- Your goal
Lines holding the word "sulfide" in the following material must be counted; give only the resulting number.

- Input records

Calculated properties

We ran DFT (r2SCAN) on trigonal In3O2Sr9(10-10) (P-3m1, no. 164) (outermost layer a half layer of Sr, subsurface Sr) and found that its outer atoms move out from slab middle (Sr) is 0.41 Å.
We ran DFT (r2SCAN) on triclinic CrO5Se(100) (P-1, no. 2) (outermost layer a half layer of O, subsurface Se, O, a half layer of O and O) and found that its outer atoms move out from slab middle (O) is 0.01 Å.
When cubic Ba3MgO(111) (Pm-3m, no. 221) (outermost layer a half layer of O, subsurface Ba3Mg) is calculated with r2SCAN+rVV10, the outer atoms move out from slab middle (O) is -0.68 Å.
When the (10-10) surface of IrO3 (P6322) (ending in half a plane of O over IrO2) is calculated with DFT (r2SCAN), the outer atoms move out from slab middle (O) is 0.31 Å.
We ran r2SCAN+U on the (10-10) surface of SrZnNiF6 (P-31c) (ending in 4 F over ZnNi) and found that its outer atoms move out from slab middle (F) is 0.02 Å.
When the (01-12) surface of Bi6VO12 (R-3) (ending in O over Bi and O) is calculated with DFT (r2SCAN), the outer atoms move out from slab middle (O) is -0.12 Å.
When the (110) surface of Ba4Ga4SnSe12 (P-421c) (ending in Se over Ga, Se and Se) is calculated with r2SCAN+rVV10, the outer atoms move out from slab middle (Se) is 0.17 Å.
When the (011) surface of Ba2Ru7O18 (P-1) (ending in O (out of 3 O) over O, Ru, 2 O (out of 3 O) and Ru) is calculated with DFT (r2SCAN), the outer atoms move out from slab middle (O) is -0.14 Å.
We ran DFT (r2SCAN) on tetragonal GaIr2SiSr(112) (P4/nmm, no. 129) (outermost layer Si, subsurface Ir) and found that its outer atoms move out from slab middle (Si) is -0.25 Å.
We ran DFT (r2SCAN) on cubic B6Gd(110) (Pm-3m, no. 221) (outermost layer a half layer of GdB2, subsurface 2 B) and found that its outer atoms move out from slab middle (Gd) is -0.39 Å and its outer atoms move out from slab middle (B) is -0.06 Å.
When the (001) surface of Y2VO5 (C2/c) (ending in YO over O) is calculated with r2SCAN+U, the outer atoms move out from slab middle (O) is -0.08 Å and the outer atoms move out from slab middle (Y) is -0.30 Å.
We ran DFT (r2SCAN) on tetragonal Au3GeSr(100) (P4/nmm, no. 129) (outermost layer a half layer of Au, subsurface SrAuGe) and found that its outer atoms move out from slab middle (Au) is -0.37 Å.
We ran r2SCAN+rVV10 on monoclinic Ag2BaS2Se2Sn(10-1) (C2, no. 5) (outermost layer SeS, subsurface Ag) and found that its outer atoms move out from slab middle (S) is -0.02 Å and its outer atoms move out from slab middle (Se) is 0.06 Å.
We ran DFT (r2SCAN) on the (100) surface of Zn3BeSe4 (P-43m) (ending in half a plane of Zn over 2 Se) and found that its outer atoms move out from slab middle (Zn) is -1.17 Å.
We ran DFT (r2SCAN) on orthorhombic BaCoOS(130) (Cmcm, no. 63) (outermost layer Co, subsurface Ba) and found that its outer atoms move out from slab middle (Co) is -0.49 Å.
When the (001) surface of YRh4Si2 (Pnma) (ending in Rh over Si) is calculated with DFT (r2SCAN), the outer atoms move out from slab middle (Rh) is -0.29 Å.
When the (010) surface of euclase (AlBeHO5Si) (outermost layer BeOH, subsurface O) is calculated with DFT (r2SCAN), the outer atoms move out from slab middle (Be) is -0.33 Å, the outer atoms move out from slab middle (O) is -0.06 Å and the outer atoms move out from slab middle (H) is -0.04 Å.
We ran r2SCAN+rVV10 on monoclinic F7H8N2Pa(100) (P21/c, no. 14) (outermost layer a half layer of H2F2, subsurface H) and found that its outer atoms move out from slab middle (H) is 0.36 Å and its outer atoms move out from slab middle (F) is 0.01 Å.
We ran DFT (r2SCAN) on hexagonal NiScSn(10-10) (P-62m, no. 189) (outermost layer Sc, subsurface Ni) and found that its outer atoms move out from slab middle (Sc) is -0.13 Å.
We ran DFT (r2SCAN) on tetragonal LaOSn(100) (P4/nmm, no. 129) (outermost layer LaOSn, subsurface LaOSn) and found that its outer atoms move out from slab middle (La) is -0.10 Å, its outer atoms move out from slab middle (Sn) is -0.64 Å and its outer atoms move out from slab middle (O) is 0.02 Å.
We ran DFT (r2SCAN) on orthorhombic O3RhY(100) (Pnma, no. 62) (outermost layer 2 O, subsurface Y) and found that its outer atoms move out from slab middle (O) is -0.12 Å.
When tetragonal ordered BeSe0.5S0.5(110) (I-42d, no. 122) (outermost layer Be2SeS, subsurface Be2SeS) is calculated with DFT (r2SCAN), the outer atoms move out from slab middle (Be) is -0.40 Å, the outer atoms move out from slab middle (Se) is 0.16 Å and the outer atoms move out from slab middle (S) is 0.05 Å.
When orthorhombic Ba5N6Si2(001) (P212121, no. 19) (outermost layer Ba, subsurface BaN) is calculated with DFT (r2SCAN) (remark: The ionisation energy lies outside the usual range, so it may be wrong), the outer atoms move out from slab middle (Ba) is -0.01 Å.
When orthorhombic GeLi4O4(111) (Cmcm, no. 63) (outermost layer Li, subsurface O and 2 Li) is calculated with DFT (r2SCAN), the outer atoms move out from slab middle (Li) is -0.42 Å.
---
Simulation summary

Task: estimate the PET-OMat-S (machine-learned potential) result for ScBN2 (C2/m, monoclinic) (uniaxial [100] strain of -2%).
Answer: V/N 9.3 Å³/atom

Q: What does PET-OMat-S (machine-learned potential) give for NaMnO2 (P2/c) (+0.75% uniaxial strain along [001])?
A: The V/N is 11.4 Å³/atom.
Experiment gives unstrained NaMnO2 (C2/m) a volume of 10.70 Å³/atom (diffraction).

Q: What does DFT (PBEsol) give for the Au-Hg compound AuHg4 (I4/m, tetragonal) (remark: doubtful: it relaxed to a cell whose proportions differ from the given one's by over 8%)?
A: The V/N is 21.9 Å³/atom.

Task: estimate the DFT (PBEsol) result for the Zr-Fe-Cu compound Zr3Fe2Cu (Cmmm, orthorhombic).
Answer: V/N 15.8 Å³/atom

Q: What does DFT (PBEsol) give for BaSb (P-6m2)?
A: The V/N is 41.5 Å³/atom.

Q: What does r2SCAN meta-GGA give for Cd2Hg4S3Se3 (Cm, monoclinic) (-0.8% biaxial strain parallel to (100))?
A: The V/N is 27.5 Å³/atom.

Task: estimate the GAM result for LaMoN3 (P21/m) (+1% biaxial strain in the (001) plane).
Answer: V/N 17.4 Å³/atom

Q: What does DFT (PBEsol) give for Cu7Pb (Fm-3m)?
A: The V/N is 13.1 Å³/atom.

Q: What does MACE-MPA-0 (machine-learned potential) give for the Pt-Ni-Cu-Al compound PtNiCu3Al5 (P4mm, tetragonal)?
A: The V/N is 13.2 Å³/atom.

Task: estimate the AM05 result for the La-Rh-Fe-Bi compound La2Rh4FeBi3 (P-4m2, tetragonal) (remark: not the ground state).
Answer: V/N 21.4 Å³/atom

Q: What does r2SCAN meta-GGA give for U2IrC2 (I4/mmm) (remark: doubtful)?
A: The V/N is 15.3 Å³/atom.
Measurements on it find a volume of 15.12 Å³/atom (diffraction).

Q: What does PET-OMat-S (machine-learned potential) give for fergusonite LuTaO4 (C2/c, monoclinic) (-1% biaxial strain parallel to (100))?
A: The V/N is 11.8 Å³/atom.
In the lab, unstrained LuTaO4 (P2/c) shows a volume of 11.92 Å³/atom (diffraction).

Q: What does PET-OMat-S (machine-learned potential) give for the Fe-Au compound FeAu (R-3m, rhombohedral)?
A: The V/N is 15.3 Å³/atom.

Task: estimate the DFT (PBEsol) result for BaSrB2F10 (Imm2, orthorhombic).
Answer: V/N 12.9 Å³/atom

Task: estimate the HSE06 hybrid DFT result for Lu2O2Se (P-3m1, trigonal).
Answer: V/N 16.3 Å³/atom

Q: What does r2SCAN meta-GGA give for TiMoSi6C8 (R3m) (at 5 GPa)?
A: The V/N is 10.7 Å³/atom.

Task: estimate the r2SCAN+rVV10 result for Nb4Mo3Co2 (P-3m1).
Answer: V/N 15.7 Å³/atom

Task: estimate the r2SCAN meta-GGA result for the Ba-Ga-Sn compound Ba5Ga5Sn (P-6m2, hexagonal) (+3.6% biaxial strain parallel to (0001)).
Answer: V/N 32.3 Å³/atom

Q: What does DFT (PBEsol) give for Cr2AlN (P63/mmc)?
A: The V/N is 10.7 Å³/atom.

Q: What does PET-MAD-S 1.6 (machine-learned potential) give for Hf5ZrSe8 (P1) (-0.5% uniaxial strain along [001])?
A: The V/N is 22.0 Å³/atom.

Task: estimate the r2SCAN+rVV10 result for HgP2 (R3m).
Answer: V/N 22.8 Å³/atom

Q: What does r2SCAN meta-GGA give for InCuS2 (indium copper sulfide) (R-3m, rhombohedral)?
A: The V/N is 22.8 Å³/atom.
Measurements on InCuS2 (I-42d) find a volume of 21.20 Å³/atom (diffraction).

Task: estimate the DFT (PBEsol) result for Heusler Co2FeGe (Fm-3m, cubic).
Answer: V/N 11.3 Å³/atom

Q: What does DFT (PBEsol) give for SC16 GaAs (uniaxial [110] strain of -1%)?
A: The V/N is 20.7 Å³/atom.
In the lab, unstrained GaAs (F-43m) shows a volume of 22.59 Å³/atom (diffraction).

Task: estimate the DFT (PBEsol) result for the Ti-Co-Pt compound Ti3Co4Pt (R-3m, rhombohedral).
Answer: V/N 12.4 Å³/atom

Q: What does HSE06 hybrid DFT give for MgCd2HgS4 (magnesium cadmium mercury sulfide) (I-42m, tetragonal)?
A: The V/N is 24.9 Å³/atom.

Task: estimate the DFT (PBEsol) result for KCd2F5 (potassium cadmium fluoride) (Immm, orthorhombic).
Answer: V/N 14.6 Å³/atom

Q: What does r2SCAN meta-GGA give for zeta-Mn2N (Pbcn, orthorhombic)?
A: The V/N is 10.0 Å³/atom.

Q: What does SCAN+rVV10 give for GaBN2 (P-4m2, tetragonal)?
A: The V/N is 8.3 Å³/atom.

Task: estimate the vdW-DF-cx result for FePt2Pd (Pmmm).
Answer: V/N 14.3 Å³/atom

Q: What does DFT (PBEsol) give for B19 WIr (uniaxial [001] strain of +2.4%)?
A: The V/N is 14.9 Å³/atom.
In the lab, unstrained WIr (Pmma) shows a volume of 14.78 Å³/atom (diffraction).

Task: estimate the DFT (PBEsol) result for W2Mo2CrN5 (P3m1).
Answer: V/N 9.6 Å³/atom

- Exercise result
2